The 2021 F1 battle is not the only title 'robbery' that Lewis Hamilton has been a part of

The other F1 title 'robbery' involving Lewis Hamilton

Lewis Hamilton said that the end of the 2022 F1 Italian GP brought back memories of what happened in Abu Dhabi last season. His fans too felt the same as they went into outrage yet again. #voidlap58, #humanerrorchampion, #abudhabiscandal, and whatnot were trending once again after the race.

It's safe to say that what happened at the 2021 F1 Abu Dhabi GP was not the best way to go about things. The topic has, however, been discussed to death. Everyone has their opinions on what happened and they're not going to change. Having said that, it's clear that the incident and its repercussions for Hamilton are still fresh in the minds of many.

Since the shocking finish of the 2021 Abu Dhabi GP, numerous F1 fans have clamoured for the FIA to #VoidLap58. But can Abu Dhabi results be overturned?

#F1 #TeamLH @LH44_insights…

First of all, it speaks volumes about Lewis Hamilton's personality. It's not often you see an F1 driver command such a huge army of followers. Kudos to him for achieving that!

Having said that, the considerable outrage and the words 'F1 Robbery' being thrown around made us curious. Let's assume that the 2021 F1 championship was a 'robbery'. It made us think of what other championships in the past could be considered 'robbery'.

Starting with the 2021 F1 season, we went back year by year until we stumbled on one. Going back over a decade, we did eventually find a championship that could be considered a 'robbery'. Ironically, this championship battle also featured Hamilton prominently.

On this day in 2008 Lewis Hamilton won his first #Formula1 world title, and became the youngest champion in history, in only his second season!

#F1 #TeamLH

Now, many fans would be surprised to hear that Lewis Hamilton has featured in not one but two championship 'robberies' in his career. While fans are well aware of the 2021 F1 championship 'robbery', the previous such instance was the title battle in 2008 where Hamilton won the title from Felipe Massa by one point.

In this piece, we look at why the 2008 championship was a 'robbery'.

What happened in the 2008 F1 season?

▬▬▬

• WORK INSTRUCTIONS
According to the article on Formula 1 title "robberies", by what margin did Lewis Hamilton win the 2008 title from Felipe Massa?

▬▬▬

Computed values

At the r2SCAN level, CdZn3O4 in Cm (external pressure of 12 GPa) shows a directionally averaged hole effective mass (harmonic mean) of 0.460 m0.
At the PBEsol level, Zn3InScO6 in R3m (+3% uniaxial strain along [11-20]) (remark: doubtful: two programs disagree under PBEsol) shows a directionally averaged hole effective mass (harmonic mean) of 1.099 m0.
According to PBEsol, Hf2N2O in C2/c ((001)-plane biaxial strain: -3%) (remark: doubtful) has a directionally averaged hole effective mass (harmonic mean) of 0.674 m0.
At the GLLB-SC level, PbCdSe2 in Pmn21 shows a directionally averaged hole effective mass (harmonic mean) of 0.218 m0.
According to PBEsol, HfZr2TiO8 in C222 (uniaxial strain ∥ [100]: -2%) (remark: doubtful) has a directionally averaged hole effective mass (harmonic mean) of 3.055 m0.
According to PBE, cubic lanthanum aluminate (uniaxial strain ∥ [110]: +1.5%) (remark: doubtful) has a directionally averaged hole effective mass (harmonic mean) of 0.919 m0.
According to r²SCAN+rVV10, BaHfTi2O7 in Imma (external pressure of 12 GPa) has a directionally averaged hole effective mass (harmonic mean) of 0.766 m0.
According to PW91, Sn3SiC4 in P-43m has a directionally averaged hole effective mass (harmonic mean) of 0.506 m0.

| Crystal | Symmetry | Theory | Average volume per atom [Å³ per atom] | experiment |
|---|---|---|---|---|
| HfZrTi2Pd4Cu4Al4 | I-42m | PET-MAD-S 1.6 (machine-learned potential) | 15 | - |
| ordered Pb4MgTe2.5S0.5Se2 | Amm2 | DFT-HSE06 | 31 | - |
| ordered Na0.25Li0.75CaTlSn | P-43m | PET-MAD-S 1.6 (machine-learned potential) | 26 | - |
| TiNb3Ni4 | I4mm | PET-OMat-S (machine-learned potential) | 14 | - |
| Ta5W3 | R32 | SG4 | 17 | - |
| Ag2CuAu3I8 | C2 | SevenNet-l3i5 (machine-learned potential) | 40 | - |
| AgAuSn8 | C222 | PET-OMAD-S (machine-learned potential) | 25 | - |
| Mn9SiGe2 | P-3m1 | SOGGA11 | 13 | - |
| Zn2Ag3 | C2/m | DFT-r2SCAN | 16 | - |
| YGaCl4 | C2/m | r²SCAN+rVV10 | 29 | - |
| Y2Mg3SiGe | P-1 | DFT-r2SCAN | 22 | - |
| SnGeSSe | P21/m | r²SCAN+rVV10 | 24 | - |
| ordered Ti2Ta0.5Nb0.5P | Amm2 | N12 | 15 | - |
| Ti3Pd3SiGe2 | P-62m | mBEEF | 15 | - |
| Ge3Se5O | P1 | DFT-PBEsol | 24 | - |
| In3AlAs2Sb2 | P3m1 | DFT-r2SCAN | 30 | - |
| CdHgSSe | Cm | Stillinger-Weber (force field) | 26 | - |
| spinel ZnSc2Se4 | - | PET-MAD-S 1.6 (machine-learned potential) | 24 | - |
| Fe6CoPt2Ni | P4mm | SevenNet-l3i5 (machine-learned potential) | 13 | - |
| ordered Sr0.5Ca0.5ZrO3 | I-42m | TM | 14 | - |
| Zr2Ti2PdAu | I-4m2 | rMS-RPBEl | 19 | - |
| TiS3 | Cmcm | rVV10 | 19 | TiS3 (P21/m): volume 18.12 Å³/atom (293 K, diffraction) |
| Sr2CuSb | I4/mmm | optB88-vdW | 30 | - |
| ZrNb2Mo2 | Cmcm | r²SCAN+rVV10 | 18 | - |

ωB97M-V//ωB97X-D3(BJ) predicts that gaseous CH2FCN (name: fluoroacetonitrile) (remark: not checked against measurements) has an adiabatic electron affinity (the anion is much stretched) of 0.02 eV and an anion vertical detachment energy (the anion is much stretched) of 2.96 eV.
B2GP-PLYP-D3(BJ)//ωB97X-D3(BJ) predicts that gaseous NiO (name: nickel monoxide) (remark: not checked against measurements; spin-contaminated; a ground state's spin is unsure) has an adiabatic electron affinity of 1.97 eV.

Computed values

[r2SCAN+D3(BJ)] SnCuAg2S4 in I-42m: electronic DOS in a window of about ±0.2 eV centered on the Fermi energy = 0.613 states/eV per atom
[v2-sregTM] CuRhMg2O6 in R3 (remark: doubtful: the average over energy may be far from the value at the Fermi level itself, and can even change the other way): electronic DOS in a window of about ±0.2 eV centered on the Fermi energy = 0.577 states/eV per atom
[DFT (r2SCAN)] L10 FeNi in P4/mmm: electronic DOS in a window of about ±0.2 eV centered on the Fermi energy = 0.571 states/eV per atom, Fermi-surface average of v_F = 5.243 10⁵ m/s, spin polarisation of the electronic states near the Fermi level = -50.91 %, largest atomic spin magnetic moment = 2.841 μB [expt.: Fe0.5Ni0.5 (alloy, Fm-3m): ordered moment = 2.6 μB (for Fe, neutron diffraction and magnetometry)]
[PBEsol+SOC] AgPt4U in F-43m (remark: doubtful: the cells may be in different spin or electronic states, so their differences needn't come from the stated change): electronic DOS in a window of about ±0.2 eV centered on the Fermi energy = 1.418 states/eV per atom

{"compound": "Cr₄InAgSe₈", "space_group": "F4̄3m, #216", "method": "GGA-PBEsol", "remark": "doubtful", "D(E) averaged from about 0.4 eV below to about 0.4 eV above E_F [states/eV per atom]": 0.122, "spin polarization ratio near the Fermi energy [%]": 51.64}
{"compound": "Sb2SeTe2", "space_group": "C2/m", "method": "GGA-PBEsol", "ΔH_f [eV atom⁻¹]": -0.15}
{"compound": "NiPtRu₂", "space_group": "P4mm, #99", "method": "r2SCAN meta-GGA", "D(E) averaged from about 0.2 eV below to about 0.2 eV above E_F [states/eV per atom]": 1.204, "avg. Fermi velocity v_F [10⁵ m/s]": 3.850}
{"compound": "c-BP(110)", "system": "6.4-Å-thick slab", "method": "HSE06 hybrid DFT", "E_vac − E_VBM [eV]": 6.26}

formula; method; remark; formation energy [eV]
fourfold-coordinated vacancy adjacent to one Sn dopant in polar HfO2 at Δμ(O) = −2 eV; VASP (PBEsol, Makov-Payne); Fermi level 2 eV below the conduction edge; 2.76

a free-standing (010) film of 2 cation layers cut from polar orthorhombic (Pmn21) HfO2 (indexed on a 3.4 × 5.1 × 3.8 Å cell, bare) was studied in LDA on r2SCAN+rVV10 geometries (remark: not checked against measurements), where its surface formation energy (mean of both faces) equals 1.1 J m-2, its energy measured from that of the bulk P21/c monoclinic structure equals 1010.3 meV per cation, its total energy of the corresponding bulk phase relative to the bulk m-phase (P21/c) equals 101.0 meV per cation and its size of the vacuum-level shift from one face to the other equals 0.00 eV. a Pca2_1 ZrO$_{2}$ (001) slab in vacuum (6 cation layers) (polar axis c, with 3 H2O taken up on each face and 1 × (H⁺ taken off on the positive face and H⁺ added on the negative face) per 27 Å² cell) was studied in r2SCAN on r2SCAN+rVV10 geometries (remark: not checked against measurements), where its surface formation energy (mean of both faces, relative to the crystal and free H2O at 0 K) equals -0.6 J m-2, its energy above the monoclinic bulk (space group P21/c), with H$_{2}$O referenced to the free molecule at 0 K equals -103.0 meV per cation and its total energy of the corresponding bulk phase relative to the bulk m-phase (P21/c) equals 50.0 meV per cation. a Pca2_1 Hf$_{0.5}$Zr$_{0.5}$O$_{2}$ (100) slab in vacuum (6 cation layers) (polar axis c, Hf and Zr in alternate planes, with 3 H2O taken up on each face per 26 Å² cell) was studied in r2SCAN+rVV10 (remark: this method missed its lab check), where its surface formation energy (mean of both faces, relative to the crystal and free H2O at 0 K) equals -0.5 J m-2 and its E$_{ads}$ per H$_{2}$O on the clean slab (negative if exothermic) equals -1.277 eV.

▬▬▬

• RESPONSE BELOW
One point.